Regardless of what we call them, our body parts are what they are; they do what they do.
Another argument holds that swearing is uncivil or aggressive. Well, some words are, if they're intended that way. But that also applies to innocent words. Say to a longshoreman, "Let me buy you a drink, you old bastard," and he'll likely grin and belly up to the bar. But say, "Let me buy you a drinkie-poo, you big, sweet cupcake," and he'll likely kick your ass. It's a question of context.
And yet another argument contends that swearing is "lazy language," just a substitute for a limited vocabulary. Sure, some of it is. But much of language is lazy. Consider the man who says, "I'm like all concerned about, like, you know, like swearing, and stuff." Is he any less annoying than the man who peppers his speech with unnecessary swears?
Mark Twain wrote, "The difference between the right word and the wrong word is the difference between lightning and a lightning bug." And a swear is often the right word. For instance, when I wrote "bullshit" in the opening sentence, I meant more than just "nonsense," "piffle," "claptrap," or some other synonym you might find in Roget's Thesaurus. I also meant to convey my disdain for smarmy protests against strong language.
Strong language, indeed. Swears are often the strongest language you can use. People don't always want to be nice. Sometimes, they want to be bitter, uncivil, aggressive.
Sometimes, cuss-lovers just want relief. As Twain also observed, "In certain circumstances, urgent circumstances, desperate circumstances, profanity furnishes a relief denied even in prayer."
And sometimes -- to paraphrase Cyndi Lauper -- girls and guys just want to have fun. The prudes have to face it: swearing is fun. Moreover, when we swear we please not only ourselves, we spread joy to others. George Carlin, Richard Pryor, Chris Rock and Lenny Bruce have demonstrated that, as have Shakespeare, Rabelais and Chaucer.
One brisk fall day when I was 5 years old, my father and I stood beneath the red and yellow glory of the maple trees that shaded our front yard. A breeze wafted the smell of burning leaves from somewhere down the street. A regular Norman Rockwell moment. A brief one, however, that concluded when I looked up at my father and, totally out of context, said, "Bastard."
My father swatted at me and I dodged out of harm's way. It was token discipline, but it planted the seed of an idea: words have power.
That night when I introduced my brother to the word bastard, I earned his praise. Same word, different context.

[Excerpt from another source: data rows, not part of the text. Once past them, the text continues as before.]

{"formula": "GeSi2", "sg": "C2/c", "xc": "BLYP", "calculated smallest valence-to-conduction band gap at the same k-point [eV]": 0.568}
{"formula": "Ga4Se3S", "sg": "P3m1", "case": "Bi on the Se site (Bi_Se) (site 1 of 3), 1-in-12 doping, with +2% equibiaxial strain parallel to (0001)", "xc": "r2SCAN+D3(BJ)", "remark": "doubtful: the k-mesh, or the interpolation on it, may be too coarse", "calculated largest energy gap near the Fermi level [eV]": 0.890}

Simulation summary

Calculations on SrLaAgSe3 [P21/m] with r2SCAN+rVV10 yield an elastic constant (C44) of 24.3 GPa, an elastic constant (C55) of 10.8 GPa, an elastic constant (C66) of 28.3 GPa, an elastic constant (C15) of 13.3 GPa, an elastic constant (C25) of 3.7 GPa and an elastic constant (C35) of 11.2 GPa.
With r2SCAN meta-GGA, we obtain for Sr3TeO6 [R-3] an elastic constant (C15) of 6.0 GPa.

Computed values

At the B3PW91 level, BaTiO3 (Amm2) (+1.12% shear strain between [100] and [001]) shows a calculated energy gap of 4.11 eV. Measurements on BaTiO3 (P4mm) find a band gap of 3.2 eV (undoped).
At the LDA level, CaZn₂P₂ (#164) shows a calculated energy gap of 0.64 eV.
According to HSE06+D3(BJ), GaAlTeS (#156) (-0.8% biaxial strain in the (0001) plane) has a calculated energy gap of 1.49 eV.
At the HSE12s+SOC level, Pb₄CdSTe₄ (#160) (+3.6% shear strain between [11-20] and [1-100]) shows a calculated energy gap of 0.47 eV.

Calculated properties

| crystal | symmetry | measured | functional | result |
|---|---|---|---|---|
| K₄PdPtH₄ | Cmmm, orthorhombic | - | PBEsol | elastic Debye temperature 204.6 K |
| CaTlInBr₄ | Cm, monoclinic | - | SevenNet-l3i5 (machine-learned potential) | bulk modulus 8 GPa |
| B1 ScN | - | a = 4.44 Å (diffraction), density 4.21 g/cm³ (cubic, theoretical density) | r²SCAN | lattice constant a 4.498 Å; density 4.304 g/cm³; mean distance to the nearest neighbour 2.249 Å; shortest distance from Sc to its first shell of neighbours 2.249 Å; longest distance from Sc to its first shell of neighbours 2.249 Å |
| SiO₂ | Ama2, orthorhombic | SiO2 (amorphous, fused quartz): bulk modulus 36.9 GPa (293 K) | r²SCAN | bulk modulus 26 GPa |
DFT results

Crystal; Symmetry; System; Method; Remark; Result; lab value
PtNi2Pb; I-4m2; -; DFT-PBEsol; -; Debye temperature Θ_D from the average sound velocity 225.8 K; -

It was a good lesson in boundaries, the edges that in time we all have to recognize. The lesson was amplified a few years later when I asked my mother a simple question: "What's wrong with swear words?"
Sparing the piety to teach the child, she told me that there was nothing wrong with the words themselves, but that they offended some people, herself included. She said she didn't mind if I swore among my friends, but to swear in front of adults might cast discredit on her.
"They'll think you taught us to swear?" I said.
"No," she said. "They'll think I didn't teach you to respect others."
It sounded reasonable then and still does. Context is all. You don't say "bastard" in front of your father when you're 5 years old. You don't say "asshole" in front of a live microphone when you're running for political office.
But in a newspaper, magazine, book or movie, why hedge? Why not use the right word? Put it on the table and let the reader decide if it's appropriate.
There's enough bullshit in the world -- why shovel more?